Third Sunday after Epiphany, Year B, 2012
Reverend Gregg Wood
About this time last year, I visited the island nation of Cyprus in the Eastern Mediterranean. As a part of this visit I saw many churches and monasteries, most of them Greek Orthodox. Probably the most fascinating monastery was the one founded by St. Neophytos, near the city of Paphos in Western Cyprus.
Neophytos was born in 1134 in Cyprus. When he reached the age of 18, his family arranged a marriage to a local woman, but Neophytos had other plans, so he ran away from his family home to become a student and a novice monk at various monastic houses in Cyprus and elsewhere. After seven years of this travel-study program, Neophytos returned home hoping to be forgiven. However, such forgiveness was not forthcoming; he had humiliated both his own family and his fiancée and her family, and the feelings were still pretty raw. So he decided to become a hermit monk. He went to a mountainous site north of Paphos, to a place where there is a sheer rock face similar to the rock cliffs one sees on the Shawangunk Ridge above New Paltz.
Here, part way up the Cliffside, he discerned a small cave which he decided to use as his hermitage. Gradually he expanded it, and after some years it housed a chapel complete with furnishings and frescoes in the Orthodox tradition, as well as his residence, or hermitage. Neophytos became famous for his wisdom and piety, and gradually a monastic community formed around him, although it was not his desire to take on disciples – his bishop insisted on it.
Although he had no formal education, he wrote extensively, not only on theological and devotional subjects, but also on the political and historical events in the world about him. King Richard the Lionhearted of England conquered Cyprus in 1191 A.D. as part of the third Crusade, and the writings of Neophytos are one of our chief sources of information about the events of that time.
As his fame and influence grew, however, Neophytos had to sacrifice some of the solitude which he originally sought.
He decided that after forty years in his beloved cave of the Holy Cross he would have to leave and go higher up on the precipice. Placing a ladder on the ledge outside his cave he stood on top of the ladder and excavated a small opening which with time he enlarged so that it would become his new place of habitation. Here, he dwelt in complete isolation for the remainder of his life, coming out only for Sunday services. Two monks hoisted his daily food and drink in a basket to him, and this was his only contact with the outer world.

St. Neophytos and his monastery were brought to mind by verses from today's Psalm 62. Verses six through eight could almost have been written by this Saint about his own vocation:
For God alone my soul in silence waits; *
truly, my hope is in him.
truly, my hope is in him.
7
He alone is my rock and my salvation, *
my stronghold, so that I shall not be shaken.
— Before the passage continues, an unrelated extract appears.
[-3.6, 2.14, 11.66], [-3.29, 4.75, 12.55], [-0.92, 3.18, 12.55], [-4.99, 1.32, 13.38], [-2.11, 3.97, 13.77], [-3.44, 2.69, 14.49], [-0.77, 5.24, 14.49], [-1.08, 2.6, 15.16], [-3.75, 0.04, 15.16], [-2.42, 1.32, 15.88], [-4.68, 3.97, 16.27], [-1.23, 0.54, 17.1], [-3.6, 2.1, 17.1], [-3.29, 4.75, 18.01], [-0.92, 3.18, 18.01], [-4.99, 1.32, 18.84], [-2.11, 3.97, 19.23], [-3.44, 2.69, 19.95], [-0.77, 5.24, 19.95], [-1.08, 2.6, 20.62], [-3.75, 0.04, 20.62], [-2.42, 1.32, 21.34], [-4.68, 3.97, 21.73], [-1.23, 0.54, 22.56], [-3.6, 2.1, 22.56], [-3.27, 4.72, 23.39], [-0.92, 3.19, 23.45], [-4.93, 1.33, 24.23], [-2.12, 3.96, 24.67], [-3.47, 2.77, 25.44], [-0.76, 5.15, 25.49], [-1.08, 2.49, 26.03], [-3.76, 0.21, 25.84], [-2.44, 1.26, 26.94], [-4.62, 4.06, 27.05], [-1.02, 0.67, 28.02], [-3.1, 2.57, 28.12], [-8.23, 5.06, 7.13], [-6.27, 2.88, 7.14], [0.15, 1.32, 8.09], [-7.25, 3.97, 8.24], [-8.62, 2.73, 8.98], [-5.88, 5.21, 8.98], [-6.23, 2.58, 9.79], [-8.89, 0.06, 9.79], [-7.56, 1.32, 10.47], [0.46, 3.97, 10.83], [-6.38, 0.51, 11.66], [-8.74, 2.14, 11.66], [-8.43, 4.75, 12.55], [-6.07, 3.18, 12.55], [-10.13, 1.32, 13.38], [-7.25, 3.97, 13.77], [-8.58, 2.69, 14.49], [-5.91, 5.24, 14.49], [-6.22, 2.6, 15.16], [-8.89, 0.04, 15.16], [-7.56, 1.32, 15.88], [0.46, 3.97, 16.27], [-6.38, 0.54, 17.1], [-8.74, 2.1, 17.1], [-8.43, 4.75, 18.01], [-6.07, 3.18, 18.01], [-10.13, 1.32, 18.84], [-7.25, 3.97, 19.23], [-8.58, 2.69, 19.95], [-5.91, 5.24, 19.95], [-6.22, 2.6, 20.62], [-8.89, 0.04, 20.62], [-7.56, 1.32, 21.34], [0.46, 3.97, 21.73], [-6.38, 0.54, 22.56], [-8.74, 2.1, 22.56], [-8.44, 4.76, 23.41], [-6.07, 3.19, 23.38], [0.09, 1.32, 24.29], [-7.24, 3.97, 24.59], [-8.58, 2.72, 25.35], [-5.87, 5.22, 25.35], [-6.18, 2.55, 25.91], [-8.88, 0.09, 25.95], [-7.5, 1.32, 26.64], [-9.77, 3.89, 27.04], [-6.7, 0.35, 28.04], [-8.54, 2.11, 28.0], [-3.34, 5.23, 46.63], [-4.9, 5.03, 45.69], [-4.76, 1.45, 44.91], [-4.37, 4.01, 44.29], [-2.52, 3.76, 43.43], [-6.26, 1.05, 42.56], [-3.24, 5.02, 42.01], [-4.98, 5.1, 41.12], [-4.64, 1.27, 40.23], [-4.33, 3.91, 39.71], [-2.56, 3.78, 38.82], [-6.24, 1.0, 37.94], [-3.21, 4.97, 37.41], [-4.98, 5.1, 36.52], [-4.64, 1.27, 35.64], [-4.33, 3.91, 35.11], [-2.56, 3.78, 34.23], [-6.28, 0.99, 33.31], [-3.23, 5.02, 32.84], [-4.87, 5.12, 31.97], [-4.66, 1.37, 31.03], [-4.11, 4.03, 30.53], [-2.45, 3.91, 29.42], [-5.71, 2.86, 28.54], [-6.06, 3.9, 46.63], [-7.62, 3.71, 45.69], [-7.49, 0.13, 44.91], [-7.1, 2.69, 44.29], [-5.25, 2.43, 43.43], [-8.37, 5.01, 42.56], [-5.96, 3.69, 42.01], [-7.7, 3.78, 41.12], [-6.74, 5.24, 40.23], [-7.05, 2.59, 39.71], [-5.29, 2.46, 38.82], [-8.35, 4.97, 37.94], [-5.93, 3.65, 37.41], [-7.7, 3.78, 36.52], [-6.74, 5.24, 35.64], [-7.05, 2.59, 35.11], [-5.29, 2.46, 34.23], [-8.31, 4.96, 33.34], [-5.86, 3.58, 32.7], [-7.82, 3.68, 31.98], [-6.61, 4.83, 30.75], [-7.32, 2.27, 30.67], [-5.61, 2.91, 30.22], [-8.54, 4.82, 28.81], [-8.79, 2.58, 46.63], [-0.07, 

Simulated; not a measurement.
{"formula": "Rb2PdC2", "space_group": "P-3m1", "property": "surface energy and band edges", "of": {"face": "(2 1 -3 0)", "termination": "Rb, with PdC2 at 0.59 Å beneath it as cut"}, "method": {"name": "r²SCAN on a slab, with HSE06 for the band edges that are marked so", "program": "dft", "known_error": "In our tests on ten faces, ionisation energies were on average 0.4 eV off in HSE06 and 0.8 in r²SCAN, and up to 1.1 and 1.7 too low (MgO), and seven faces' affinities 0.3 and 0.4 eV off on average, and up to 0.9 and 1.2; the surface energy is untested."}, "notes": ["The band edges are the crystal's own, and leave out the face's states in the gap.", "The cut breaks 16.0 Rb–C (3.15 to 3.58 Å) bonds per nm², for the two new faces together.", "The slab is bare and stoichiometric. A learned potential (PET-OMat) chose its cut and starting positions, from which r²SCAN relaxed it, with its middle held. A reconstruction may have been missed.", "The remaining notes are on the crystal's structure and ground state.", "In an intermetallic compound, boride, carbide or silicide of a transition metal, the gap in r²SCAN can be too wide as well as too narrow."], "structure": {"cell": {"a": 5.386, "c": 5.267}, "sites": [["Rb", "2d", "1/3", "2/3", 0.2834], ["Pd", "1a", 0, 0, 0], ["C", "2c", 0, 0, 0.3801]], "relaxed_in": "r²SCAN", "starting_structure": "a measured one from the Crystallography Open Database", "slab": {"atoms": 45, "thickness_A": 15.9, "surface_cell": {"a": 5.27, "b": 14.25, "gamma": 90.0}}}, "values": {"surface_energy_J_per_m2": 0.34, "ionisation_energy_eV": 2.98, "electron_affinity_eV": 1.26, "ionisation_energy_hse06_eV": 3.48, "electron_affinity_hse06_eV": 1.06, "gap_at_face_eV": 0.94, "filled_surface_states_above_valence_top_eV": 0.79, "tensile_surface_stress_averaged_over_directions_N_per_m": 0.2, "outer_atoms_move_out_from_slab_middle_A": {"Rb": -0.04}}, "ground_state": {"method": "r²SCAN", "program": "dft", "energy_above_hull_meV_per_atom": 0, "magnetic_order": "none"}, "run_times": {"this_property": ["The learned potential PET-OMat, first guess at the structure, which DFT may not use (5 atoms): 8 s on 4 vCPUs (AMD EPYC).", "The learned potential PET-OMat, screening and relaxations of candidate slabs, 3 runs (at most 128 atoms): from 37 s (1 face) to 2.6 min (12 faces) on 16 vCPUs (AMD EPYC), summing to 4.3 min.", "r²SCAN relaxation in a fixed cell, 6 runs (cell with vacuum): from 8 s (15 atoms, 12 k-points, 6 steps) to 77 s (45 atoms, 10 k-points, 7 steps) on 16 vCPUs (Intel Xeon), summing to 3.5 min.", "r²SCAN single point, 7 runs: from 9 s (5 atoms, 108 k-points) to 54 s (25 atoms, 16 k-points, cell with vacuum) on 4 vCPUs (Intel Xeon), summing to 3.0 min.", "r²SCAN single point, 5 runs (cell with vacuum): from 15 s (30 atoms, 12 k-points) to 46 s (45 atoms, 12 k-points) on 16 vCPUs, summing to 2.3 min.", "r²SCAN single point with band energies, 3 runs (cell with vacuum): from 22 s (25 atoms, 16 k-points, bands at 28 k-points) to 39 s (45 atoms, 12 k-points, bands at 22 k-points) on 16 vCPUs, summing to 92 s.", "r²SCAN single point with band energies, 2 runs (5 atoms, bands at 1 k-point): 5 s (5×5×5 k-mesh) and 7 s (4×4×4 k-mesh) on 4 vCPUs (Intel Xeon).", "HSE06 single point with band energies (5 atoms, 5×5×5 k-mesh, bands at 5 k-points): 14 s on 16 vCPUs (Intel Xeon).", "HSE06 single point, 3 runs (cell with vacuum): from 19 s (15 atoms, 9 k-points) to 2.9 min (30 atoms, 8 k-points) on 16 vCPUs (Intel Xeon), summing to 4.0 min.", "Together these used 4.5 vCPU-hours.", "These runs were for 3 cuts of its faces together."]}}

my stronghold, so that I shall not be shaken.
8
In God is my safety and my honor; *
God is my strong rock and my refuge.
God is my strong rock and my refuge.
Neophytos wanted simply to wait in silence for God. He found shelter in a cave in a rock so that he might seek God, who was his rock, his refuge, and his salvation.
What does all of this have to do with us today? At this time of year, during the Epiphany season, we hear a lot about the call of God. Today's gospel, for example, is about the calling of the first disciples.
What are we and they called to do? We are called to love others. There are many ways in which we can do this, many gifts, and many ministries, but the object of all of them is to spread the love of God. There are many things we can do to help and serve others in and through the church. The assumption is that, by the living a life of active service to others, we can best serve them and the God of love we believe in.
But there is another way of loving and serving God. It is less familiar to us because we live in an action-oriented, results-oriented society. This way of life is called the contemplative way, to contrast it with the active way.
Now most of us would agree that we need times of contemplation, times of retreat, times of quiet worship in our lives. We would say that these times of worshipful withdrawal from life give us balance – they strengthen us for the life of active service, which is the main point of our lives. However, for some people, the contemplative life is not just a means to an end; it is itself the whole point and purpose of life. It is what they are called to do and to be.
What the psalmist was seeking, and what St. Neophytos was seeking, was the freedom to live this contemplative life – not as a means to something else, but for its own sake. Both wanted to
wait alone in silence for God, to find refuge in a rocky cave where they could fix their hope on God alone.
A modern commentator, looking at the life of St. Neophytos, would probably say something like this. "St. Neophytos carved an extensive network of caves on the side of the cliff; he caused a Chapel to be built and outfitted in one of these caves; he founded an order of monks and was their leader for many years; he wrote extensively and his works are still important to us today; and he provided spiritual guidance to the people of Cyprus during a period of turbulent politics."
And St. Neophytos would probably have looked puzzled at the commentator and then said, "Yes, there were those distractions in my life, and maybe they did some good; yet how much better I would have liked it if I could have been left alone in my cave to simply wait upon God, to behold the fair beauty of the Lord all the days of my life."